▶ **PAGE EXTRACT**
BEGIN
Stars and solar physics

Where do supernovae come from?

07 Aug 2003

A maverick supernova could provide new clues to the mysterious origins of these exploding stars. Mario Hamuy of the Carnegie Observatories in California and colleagues in Chile and the US have detected hydrogen emission from the vicinity of a type 1a supernova known as SN2002ic. According to the team, the discovery lends weight to the theory that white dwarf stars explode into 1a supernovae after gathering material from a companion star (M Hamuy et al 2003 Nature 424 651).

Astronomers believe that a supernova occurs when a star explodes at the end of its life. Supernovae are widely used as “standard candles” in cosmology, and observations of type 1a supernovae provided the first evidence that the expansion of the universe was accelerating – one of the most important advances made in physics in the past decade. However, astronomers disagree about the exact origins of these outbursts.

Supernovae are categorised according to their spectra: type-Ia events are recognized by the presence of elements such as silicon and sulphur, and the absence of hydrogen. However, Hamuy and colleagues have now detected hydrogen emission from SN2002ic, which otherwise has a spectrum that matches those of several other well-known type-Ia supernova.

Hamuy’s group believes that its discovery provides new support for one of the two main theories of the origins of type-Ia supernovas. The ‘single-degenerate’ model says that a white dwarf – the burnt-out remnant of a star – gathers material, including hydrogen and helium, from an ordinary companion star until it is massive enough to explode. Although popular for other reasons, this idea had suffered from the absence of hydrogen in the spectra of any previously observed type-Ia supernova.

But not everyone agrees with their interpretation. “At first glance the observation appears to support a single-degenerate scenario in which the white dwarf accretes from a normal companion”, write Mario Livio and Adam Reiss of the Space Telescope Institute in the US in a preprint just published on arXiv.org (astro-ph/9308018). “However, the opposite may be true, and the observations may support the merger of two white dwarfs as the cause for type-Ia supernovas”.

Although recent calculations have cast doubt on the double-degenerate model preferred by Livio and Riess, it can explain the absence of hydrogen in most type-Ia spectra. Moreover, even though they disagree with the interpretation of Hamuy and co-workers, Livio and Riess add that the detection of hydrogen emission from a type 1a supernova is a “landmark discovery.”
END
▶ **WORK INSTRUCTIONS**
In one to three sentences, explain why, according to the supernova article, the detection of hydrogen emission from SN2002ic is seen by Hamuy's group as support for the 'single-degenerate' model.

▶ **DATA EXTRACT**
BEGIN
Within DFT-LDA, a sheet of PtCdSb3 (I4mm) (3 layers) (remark: doubtful) is found to have a work function of 4.5 eV. Within DFT-LDA, the ordered ZnS₀.₅Se₀.₅(11-20) surface (P3m1, #156) (film thickness 7.7 Å) is found to have an ionization energy of 6.1 eV. The (100) surface of ScNbSi2 (Pmn21) (3.7 Å film) was studied in MS2, where its electron affinity equals 4.1 eV. Within SevenNet-l3i5 (machine-learned potential), a neutral N vacancy (site 2 of 4) in YInSc4N6 (Cmmm) (24-atom cell, from the pure elements) is found to have a formation energy of 1.8 eV. Sc4AsP3 (Pm-3m) was studied in DFT-LDA, where its bulk modulus equals 107 GPa. The (10-10) surface of TiNbC2 (R-3m) (5.4 Å film) was studied in GGA-PBEsol, where its work function equals 4.1 eV. An ultrathin sheet of orthorhombic germanium(II) sulfide (Pnma, #62) (N = 2 layers) was studied in DFT-LDA, where its ionization energy equals 5.4 eV. When GeS (orthorhombic layered, Pnma) is measured, the ionisation energy is 5.74 eV (XPS). Within DFT-LDA, an ultrathin sheet of I-copper tungsten sulfide (1-layer) (remark: doubtful: it includes the strain energy of another functional's geometry) is found to have a formation energy of -0.5 eV/atom. ordered Hf₀.₅Ti₀.₅O₂ (I4₁md, #109) was studied in GGA-PBE, where its formation energy equals -3.3 eV/atom. When HfTiO4 (orthorhombic alpha-PbO2 type, disordered, Pbcn) is measured, the formation enthalpy is -2034 kJ/mol, or -3.513 eV/atom (powder, 298 K, oxide-melt solution calorimetry with tabulated oxide enthalpies). An ultrathin sheet of MoSeTe (P-3m1, #164) (1-layer) was studied in DFT-LDA (remark: doubtful: it includes the strain energy of another functional's geometry), where its formation energy equals -0.4 eV/atom. the RuRh(11-20) surface (R-3m, #166) (film thickness 4.0 Å) was studied in PET-OMat-S (machine-learned potential), where its surface energy equals 2.6 J/m2. Within RPBE, MoW₂O₉ (P-3m1, #164) (remark: doubtful: the cell and its end members may not have kept one structure) is found to have an energy of mixing from WO3 and MoO3 in the Pm-3m structure of 0.446 meV/atom. Within MACE-MPA-0 (machine-learned potential), Ti₁₂AlIn₃N₄ (Im-3m, #229) is found to have a volume of 15 Å³/atom. Li2Na5AgO4 (C2/m) was studied in GGA-PBE, where its volume equals 15 Å³/atom. A (100) slab of rammelsbergite (nickel diarsenide) (Pnnm, #58) (film thickness 7.0 Å) was studied in GGA-PBEsol, where its calculated band gap equals 0.0 eV. As measured, bulk NiAs2 (β, rammelsbergite, marcasite type, Pnnm) has a band gap of 0.05 eV (ceramic, thermal gap, approximate, from data at 400-500 K, resistivity vs temperature). Within GGA-PBE, InGaNAs (P3m1, #156) is found to have a lattice constant a of 3.710 Å, a lattice constant c of 6.617 Å, a density of 5.756 g/cm³, a mean distance to the nearest neighbour of 2.278 Å and a shortest distance between two atoms of 2.189 Å.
END
▶ **ANSWER TO THIS EXERCISE**
The 'single-degenerate' model says that a white dwarf gathers material, including hydrogen and helium, from an ordinary companion star until it is massive enough to explode. The idea had suffered from the absence of hydrogen in the spectra of any previously observed type-Ia supernova, and Hamuy's group has now detected hydrogen emission from SN2002ic, whose spectrum otherwise matches those of several other well-known supernovae of this type.